Episode 75: Mixed Languages and Scrambled Eggs

In this episode, we continue our look at the gradual emergence of Middle English from the linguistic rubble left in the wake of the Norman Conquest. English remained fractured and broken, and foreign influences continued to come in. We explore the changing language of the Peterborough Chronicle. We also examine how a merchant’s failed attempt to buy some eggs shaped the history of the English language.


19 thoughts on “Episode 75: Mixed Languages and Scrambled Eggs

    • I don’t know why the podcast is no longer listed there. I recently moved the podcast website to a new server, so that could be causing the problem. If so, it should correct itself over time.

    • A couple of other listeners have suggested that the ‘o’ in “oc” is short. I am not 100% sure. It seems that I have heard both pronunciations.

    • I actually discussed the use of ‘-ck’ in Episode 89. As I noted in that episode, scribes tended to double the consonant letter after a vowel in order to indicate a short vowel sound. This was done with ‘cc’ and ‘kk’ which both represented the same consonant sound. It became common in Middle English to use one of each letter (i.e, ‘-ck’) to indicate that a short vowel sound was followed by a ‘k’ sound. Thus, words like “back,” “peck,” “tick,” “sock” and “luck.” It is therefore just another way of indicating a short vowel sound by doubling the following consonant.

  1. Kevin,

    I am unable to play episodes 1 through 75 on desktop. I also cannot download these episodes on desktop. I think this might be because you switched servers, though I am unsure. Episode 76 and onward I can listen to or download. I hope you get this message, thank you for this amazing podcast.

    • I am not sure why you are having a problem. Episodes 1-75 work fine on my end, and I have not received any other feedback or complaints about those episodes. I wonder if you experienced a temporary glitch. Let me know if you’re still having problems with those episodes.

  2. Hi Kevin,

    Could you explain a bit more about the Norse word for “but” mentioned around minute 34? Is this the same as the old norse “ok” which later became “og” in modern Norwegian, meaning “and”? Were the words “but” and “and” once the same? What happened to this version of “but”?

    Great episode.

    Thank you,

    • The word was “oc,” and it is my understanding that it could be used to mean either ‘but’ or ‘and’ in early Middle English. So it was a somewhat generic conjunction. The word was actually quite common in early Middle English documents, but is rarely found from the 1400s on. I don’t know enough about the modern Norse languages to trace its history there.

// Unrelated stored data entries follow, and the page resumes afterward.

First-principles data

## LaF3 surface with (0001) orientation, reaction La(HCOO)* + 2 F* → La vacancy + LaF2(HCOO)(g) at a top La atom (originally bonded to 9 F), 1.33 nm² cell
RPBE//r2SCAN+rVV10 results
remark: not checked against measurements
energy to desorb the etch product: 2.61 eV

## LaCl3(10-10), reaction La(CO)* + 3 Cl* → La vacancy + LaCl3(CO)(g) at a top La atom (originally bonded to 8 Cl), 1.96 nm² cell
RPBE//r2SCAN+rVV10 results
remark: not checked against measurements
energy to desorb the etch product: 2.05 eV

## surface-fluorinated α-Al2O3(0001), 15.3 F nm⁻², reaction AlH2* + F* → Al vacancy + AlH2F(g) at a top Al atom (originally bonded to 3 O and 3 F), 1.37 nm² cell
rev-vdW-DF2//r2SCAN+rVV10 results
remark: not checked against measurements
energy to desorb the etch product: 3.30 eV

## six-coordinate site of α-AlF3(01-12), reaction Al(dmae)2* + F* → Al vacancy + AlF(dmae)2(g) (dmae = 2-dimethylaminoethoxide) at a top Al atom (originally bonded to 6 F), 1.92 nm² cell
r2SCAN+rVV10 results
remark: not checked against measurements; crowded by its periodic images
energy to desorb the etch product: 5.93 eV

## clean (0001)-oriented surface of La2O3 in the hexagonal phase, reaction LaCl3(PEt3)* + 3 H* (on O) → La vacancy holding 3 H + LaCl3(PEt3)(g) at a top La atom (originally bonded to 6 O), 1.20 nm² cell
ωB97M-V//r2SCAN+rVV10 results
remark: not checked against measurements; a state may be metastable
energy to desorb the etch product: 4.92 eV

## fluorinated beta-Ga2O3(010), 11.6 F/nm², reaction Ga(Me2amd)2* + F* → Ga vacancy + GaF(Me2amd)2(g) (Me2amd = N,N'-dimethylacetamidinate) at a top Ga atom (originally bonded to 3 F and 2 O), 1.37 nm² cell
r2SCAN+rVV10 results
remark: not checked against measurements; a state may be metastable; the surface is metastable, as it has a lower form
energy to desorb the etch product: 5.58 eV

## MnCl2(10-14), reaction Mn(TMEDA)* + 2 Cl* → Mn vacancy + MnCl2(TMEDA)(g) (TMEDA = tetramethylethylenediamine) at a top Mn atom (originally bonded to 5 Cl), 1.58 nm² cell
RPBE//r2SCAN+rVV10 results
remark: not checked against measurements
energy to desorb the etch product: -0.06 eV

## AgCl surface with (100) orientation, reaction Ag(acac)* → Ag vacancy + Ag(acac)(g) at a top Ag atom (originally bonded to 4 Cl), 1.81 nm² cell
RPBE//r2SCAN+rVV10 results
remark: not checked against measurements; the whole slab distorted, so it may not be the real surface
energy to desorb the etch product: 0.23 eV

## NiCl2 surface with (10-14) orientation, reaction Ni(OCH3)* + Cl* → Ni vacancy + NiCl(OCH3)(g) at a top Ni atom (originally bonded to 5 Cl), 1.44 nm² cell
ωB97M-V//r2SCAN+rVV10 results
remark: not checked against measurements
energy to desorb the etch product: 3.90 eV

## fivefold-coordinated site on GaF3(01-12), reaction Ga(NMe2)3* → Ga vacancy + Ga(NMe2)3(g) at a top Ga atom (originally bonded to 5 F), 2.01 nm² cell
rev-vdW-DF2//r2SCAN+rVV10 results
remark: not checked against measurements; a state may be metastable
energy to desorb the etch product: 4.38 eV

## MgCl2 surface with (10-14) orientation, reaction MgBr2* → Mg vacancy + MgBr2(g) at a top Mg atom (originally bonded to 5 Cl), 1.56 nm² cell
rev-vdW-DF2//r2SCAN+rVV10 results
remark: not checked against measurements
energy to desorb the etch product: 2.89 eV

## beta-ZrF4 (-111), reaction Zr(PMe3)2* + 4 F* → Zr vacancy + ZrF4(PMe3)2(g) at a top Zr atom (originally bonded to 6 F), 1.80 nm² cell
RPBE//r2SCAN+rVV10 results
remark: not checked against measurements; a state may be metastable
energy to desorb the etch product: -0.67 eV

## CuCl2 surface with (001) orientation, reaction CuI* + Cl* → Cu vacancy + CuClI(g) at a top Cu atom (originally bonded to 4 Cl), 1.67 nm² cell
HSE06-D3(BJ)//r2SCAN+rVV10 results
remark: not checked against measurements; a lower magnetic state may exist; its electronic state is in doubt
energy to desorb the etch product: 3.60 eV

## ZnF2(110), reaction Zn(py)* + 2 F* → Zn vacancy + ZnF2(py)(g) (py = pyridine) at a top Zn atom (originally bonded to 5 F), 1.65 nm² cell
HSE06-D3(BJ)//r2SCAN+rVV10 results
remark: not checked against measurements
energy to desorb the etch product: 4.09 eV

## SrF2 surface with (111) orientation, reaction Sr(C2H5)* + F* → Sr vacancy + SrF(C2H5)(g) at a top Sr atom (originally bonded to 7 F), 1.29 nm² cell
ωB97M-V//r2SCAN+rVV10 results
remark: not checked against measurements
energy to desorb the etch product: 6.49 eV

## β-ZrF4(100) bearing one additional ZrF4 unit, reaction Zr(hfac)2* + 2 F* → ZrF2(hfac)2(g) at the added Zr atom (originally bonded to 6 F), 1.54 nm² cell
RPBE//r2SCAN+rVV10 results
remark: not checked against measurements
energy to desorb the etch product: -0.77 eV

    • Old English “ac” and Old Norse “oc” were both used as conjunctions and both had very similar meanings. The two words were cognate having derived from the same Germanic root word. Both were also used in early Middle English. Most of my resources suggest that the vowels remained distinct in Middle English so that “oc” represented the Norse version of the word. However, I should note the OED says the following about the etymology of “oc” – “Probably partly a variant of ‘ac’ … and partly early Scandinavian.”

  3. This episode was fascinating. Thank you so much. I had an odd occurrence even in our modern world of not being able to communicate; went into a Starbucks coffee and asked for a “depth charge” = espresso shot poured into a cup of coffee = a term I heard first at Caribou coffee. The attendant behind the counter had no idea what I was asking for and I had to explain what it was I wanted. Reminded me of Caxton’s egg story. Do you think we get the phrase “eggs is eggs” from this incident? Here it is in the British Library: https://www.bl.uk/learning/timeline/item126611.html

      • According to Brewer’s Phrase & Fable, the phrase “as sure as eggs is eggs” is possibly a corruption of “as sure as x is x”, referring to the use of x in algebra and logic.